This life is wild though. And it is precious.
The Summer Day, by Mary Oliver
Who made the world?
Who made the swan, and the black bear?
Who made the grasshopper?
This grasshopper, I mean—
the one who has flung herself out of the grass,
the one who is eating sugar out of my hand,
who is moving her jaws back and forth instead of up and down—
who is gazing around with her enormous and complicated eyes.
Now she lifts her pale forearms and thoroughly washes her face.
Now she snaps her wings open, and floats away.
I don't know exactly what a prayer is.
I do know how to pay attention, how to fall down
into the grass, how to kneel down in the grass,
how to be idle and blessed, how to stroll through the fields,
which is what I have been doing all day.
Tell me, what else should I have done?
Doesn't everything die at last, and too soon?

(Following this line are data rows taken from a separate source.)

Within PBEsol, ZnGeAsP (I212121) (temperature: 300) is found to have a c-axis lattice thermal conductivity at room temperature (BTE, PBEsol) of 19.43 W/(m K).
Within r²SCAN+U, manganese tellurite (MnTeO3) (#62) is found to have a shear modulus G of 45 GPa and a Young's modulus (Y) of 114 GPa.
Within r²SCAN, spinel MgY2Se4 is found to have a bulk modulus K of 56 GPa.
IrVHf (#74) was studied in the Boltzmann equation for a metal (on r²SCAN's electron-phonon coupling, with PBEsol's spin-orbit correction), where its electron λ_mfp (300 K, r2SCAN, any SOC correction applied) equals 5.0 nm, its intrinsic (phonon-limited) resistivity ρ at room temperature equals 29.11 μΩ·cm, its r2SCAN square-wire resistivity ρ (w = 8 nm, T = 300 K, any SOC correction included) equals 36.9 μΩ·cm, its Drude momentum relaxation time of electrons at room temperature in r2SCAN, with any spin-orbit coupling correction included equals 11.4 fs, its ρ_max/ρ_min over directions (r2SCAN, SOC-corrected where applicable) equals 1.55 and its r2SCAN electron-phonon resistivity at room temperature in the lowest-resistivity direction, including any SOC correction equals 25.36 μΩ·cm.
Within HSE06, wurtz-stannite CdLi2GeO4 is found to have an atomic volume of 11.7 Å3/atom. As measured, it has a volume of 11.65 Å³/atom (diffraction).
AlFeMn (#194) was studied in r²SCAN, where its largest site-resolved magnetic moment equals 3.48 Bohr magnetons, its μ_0M_s equals 1.73 T, its abs((N_↑ − N_↓)/(N_↑ + N_↓)) at EF equals 40 % and its energy by which FM order is favored over the best competing order equals 27 meV per magnetic atom.
ZrS3 (P21/m) was studied in r²SCAN+rVV10, where its atomic volume equals 20.9 Å3/atom.
Within r²SCAN+U, VMnCuO4 (#63) is found to have an enthalpy of formation of -1.93 eV atom⁻¹.
Within r²SCAN, the (1 0 1) Zn5Sr surface (#62) is found to have a workfunction of 3.06 eV.
Within r²SCAN, Ca3YPt4 (Pm) is found to have an electron-phonon resistivity at 300 K of 11.8 μΩ·cm.
Within strained cells' levels (r²SCAN, without spin-orbit coupling), cadmium thiogermanate (Cd4GeS6) (#9) is found to have an electron DP constant of 1.6 eV.
Within r²SCAN, CrMg3N4 (#31) is found to have a mass density of 3.14 g/cc, a ΔE vs. competing phases of -48 meV/atom and a cohesive energy of 4.35 eV atom⁻¹.
Within r²SCAN+rVV10, Li3Cd8 (R-3m) is found to have a bulk modulus K of 52 GPa.
Ba3O2Cl (#164) was studied in r²SCAN, where its ρph(300 K) along the best-conducting direction (r2SCAN) equals 46.10 μΩ·cm, its resistivity ratio of the least conductive to the most conductive direction at the r2SCAN level equals 3.93, its phonon-limited resistivity at 77 K from the Ziman formula (r2SCAN) equals 10.07 μΩ·cm, its phonon-limited temperature coefficient of resistivity α (r2SCAN, 300 K) equals 0.362 % per K, its τ_Drude (300 K, r2SCAN) equals 8.4 fs and its Drude plasma frequency calculated with r2SCAN equals 3.07 eV.
ordered ZnTe0.8S0.2 (#44) was studied in r²SCAN's bands fitted to HSE06's (with spin-orbit coupling), where its Eg of the adopted band structure in HSE06 with spin-orbit interaction equals 1.76 eV.
Zn2MgS3 (#36) (temperature: 300) was studied in HSE06, where its c-axis lattice thermal conductivity at room temperature from the Boltzmann transport equation with HSE06 equals 16.65 W/(m K).
Zr2O(AsO4)2 (C2/m) was studied in DD-r²SCANH with spin-orbit coupling, where its bandgap difference (lowest direct − fundamental, DD-r2SCANH) equals 0.12 eV.
the (1 0 0) Sc4AsS3 surface (#139) was studied in r²SCAN, where its surface energy equals 0.64 J m⁻².
Ti2CN (#74) was studied in r²SCAN, where its magnetic moment per atom equals 0.00 μB per atom.
VCaP2O7 (#2) was studied in r²SCAN+U, where its r2SCAN+U BTE phonon MFP at 50% thermal conductivity accumulation at room temperature equals 8.8 nm and its four-phonon scattering fraction for heat-carrying modes at room temperature from the Boltzmann transport equation with r2SCAN+U equals 13.8 %.
Within r²SCAN with independent particles and HSE06's gap, at 589 nm, pseudowollastonite-type strontium metasilicate (gap: HSE06, wavelength: 589, thickness: 500) is found to have a real part of the refractive index at 589 nm (provided the direct gap exceeds the photon energy) of 1.62 and a refractive-index anisotropy Δn at 589 nm (when below the direct energy gap) of 0.027.
GaScO3 (#33) was studied in r²SCAN+rVV10, an upper bound, where its E_nonpolar − E_polar equals 93.7 meV/atom and its energy barrier for polarization reversal equals 188.4 meV/atom.
Within r²SCAN+rVV10, the (1 0 3) HgTm2 surface (#139) is found to have a workfunction of 3.67 eV.
Ga2CuAsS2 (#119) (wavelength: 355, thickness: 2000, diameter: 50, bias: 3, gap: HSE06, bands: hse06) was studied in AMSET (on HSE06's bands), where its electron mobility in the photodiode equals 845.5 cm² V⁻¹ s⁻¹ and its hole mobility in the photodiode equals 119.9 cm² V⁻¹ s⁻¹.
The (111) surface of VFe2AlB4 (Pmmm) was studied in r²SCAN, where its workfunction equals 4.78 eV.
HfSc2Se4 (#65) was studied in Meep, on r²SCAN, where its extinction ratio of the wire grid at 248 nm equals 40.9 dB and its TM transmittance of the wire-grid polarizer at 248 nm equals 42 %.
Within anisotropic Eliashberg theory in r²SCAN, CuNi2Si4 (#166) is found to have an anisotropic Eliashberg Tc with the r2SCAN functional (incl. SOC correction, if any) of 0.1 K.
Within G0W0 from r²SCAN, FeSi2 (Cmce) (start: r²SCAN) is found to have a minimum direct G0W0 band gap (r2SCAN starting point) of 1.20 eV and an offset of the smallest direct gap above the band gap in G0W0 starting from r2SCAN of 0.01 eV. Measurements on it find a smallest direct gap of 0.87 eV (β, 298 K, optical measurements).
Ta2W2O11 (R-3m) was studied in BSE on r²SCAN, where its X-ray linear dichroism (XLD) at the oxygen K edge equals 0.56 Mb and its energy of the first O K-edge peak below the conduction band minimum (BSE) equals 0.4 eV.
Within r²SCAN, Sn2Pd9Ta (#123) is found to have an enthalpy of formation of -0.46 eV atom⁻¹.
Within r²SCAN, AgRu5Sc6 (#164) is found to have an enthalpy of formation of -0.55 eV atom⁻¹.
imiterite (Ag2HgS2) (P21/c) was studied in r²SCAN+rVV10, where its mass density equals 7.88 g/cc, its ΔE vs. competing phases equals -4 meV/atom and its cohesive energy equals 2.81 eV atom⁻¹. Measurements on it find a density of 7.846 g/cm³ (imiterite, calculated from cell, X-ray).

Tell me, what is it you plan to do
with your one wild and precious life?
I am trying to live a little wilder. Our capacity for creativity, change and adventure is limitless – or so much broader than we imagine. And yet, habits make it acceptable or easy to clock in and clock out of our lives. Wilder is a little less safety and a little more not giving a f*ck (Mark Manson, I love your work)! What is bothering you most at 10:05am on a Tuesday? If you think you won’t care on your death bed, perhaps you shouldn’t care now.
And it is precious. A pumping heart, oxygenated blood, electrical brain; our health is particularly fragile and precious. Everything we know can be rocked in an instant. Sometimes the rocking is completely outside of our control. And while a lot of people hate ‘Ye, it is indeed true that YOLO.
These realizations about the plan I had for my life coupled with the new realization that it is indeed wild and precious make it pretty hard to get up and behave the same way I did before. If only I could have understood a dozen years ago. But it’s the kind of thing that comes acutely through empirical knowledge, more specifically: pain, loss, grief and suffering. And it’s equally hard to flip a switch in how we live from practicality to YOLO, but it’s important to try.
So where does this leave us? I’m no expert. But I can tell you that this birthday is a harbinger of change, the fact that I get to celebrate it is an immeasurable gift, and tomorrow will not be lived the same as yesterday. Idle and blessed. Hopefully a little wilder.